I much prefer a simple moving average based on story count, nearly anyone can understand the numbers and the expectations and assertions of precision are absent so the expectation of accuracy is reduced. Good healthy conversation is invited about what might impact the product and it is very easy to see what could be done if the resulting forecast is beyond expectations.
Other than for a desire to dazzle someone with smoke and mirrors or to create false confidence, I struggle to see many situations where Monte Carlo adds any value over and above that which can be achieved with simple calculations. For me there is far more value in everyone understanding the calculation and limitations.
In the right context and for the right audience the Monte Carlo Method and the simulations are hugely valuable and can be used to great effect.

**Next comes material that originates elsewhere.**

According to ML-r2SCAN, Er<sub>3</sub>Mn<sub>2</sub>Cu<sub>7</sub> (space group R-3m) has a Young modulus of 114 GPa. At the ML-r²SCAN+rVV10 level, C<sub>12</sub>H<sub>2</sub>BaCl<sub>2</sub>B<sub>4</sub> (space group P2/c) shows a Young modulus of 107 GPa. According to ML-r2SCAN, Mn<sub>3</sub>Nb<sub>2</sub>Sn<sub>2</sub>Te (space group P-62m) has a Young modulus of 108 GPa. According to ML-r2SCAN, SrHf<sub>3</sub>PPd<sub>7</sub> (space group P4<sub>2</sub>/m) has a Young modulus of 106 GPa.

But ensure you understand how and when to use them.
A forecast is only useful if it is data that can be used to make an informed decision to take action.
If you do not fully understand how Monte Carlo Simulations work (including the assumptions and limitations), OR if those you are presenting to, do not fully understand how Monte Carlo Simulations work or it’s limitations then be wary that you are not simply baffling your audience with graphs rather than presenting them with valuable information they can act on. They could be making ill-informed decisions.